Among Shakespeare's contemporaries, the motif of a woman disguising as a man had been used before, for example by George Peele in his play Sir Clyomon and Sir Clamydes, which was written around 1570 and by John Lyly in his play Gallathea (around 1588). (See my related question.)
In his diary, John Manningham had noted similarities between Shakespeare's Twelfth Night and the Italian play Gl'ingannati / The Deceived Ones, which dates from 1531, predating Peele's and Lily's plays. (There is no hard evidence that Shakespeare knew this play, though.) The play introduces Lelia, dressed as a boy. According to Yasuo TAMAIZUMI, Gl' Ingannati contains the earliest example of a female page.
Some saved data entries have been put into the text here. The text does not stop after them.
N -1.784 1.784 6.973
N 1.78 1.784 6.973
N -5.347 5.347 6.973
N -1.784 5.347 6.973
N 1.78 5.347 6.973
N 5.343 5.347 6.973
N -1.784 8.911 6.973
N 1.78 8.911 6.973
Zn -1.78 1.784 8.8
Zn 1.783 1.784 8.8
Zn -5.344 5.347 8.8
Zn -1.78 5.347 8.8
Zn 1.783 5.347 8.8
Zn 5.346 5.347 8.8
Zn -1.78 8.91 8.8
Zn 1.783 8.91 8.8
N -1.779 1.78 10.62
N -5.343 5.343 10.62
N -1.779 5.343 10.62
N 1.784 5.343 10.62
N -5.343 8.906 10.62
N -1.779 8.906 10.62
N 1.784 8.906 10.62
N -1.779 12.469 10.62
Ca 0 -0.001 10.822
Ca -3.563 3.562 10.822
Ca 0 3.562 10.822
Ca 3.564 3.562 10.822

However, the motif of cross-dressing is much older than the Renaissance. For example, Achilles on Skyros is a story available in Publius Papinius Statius's unfinished Achilleid in which Achilles disguises himself as a girl.
In summary, Shakespeare may have found inspiration in sources from Antiquity, from the Italian Renaissance or from contemporary works.
- Accademia degli Intronati: Gl'Ingannati / The Deceived
- Gl’Ingannati, an Italian play about twins and mistaken identity, British Library.
- The festival of Twelfth Night in John Manningham's diary, British Library.
- Yasuo TAMAIZUMI: On Shakespeare's Twelfth Night, Transactions of the Japan Academy, Volume 74 (2020) Issue 3.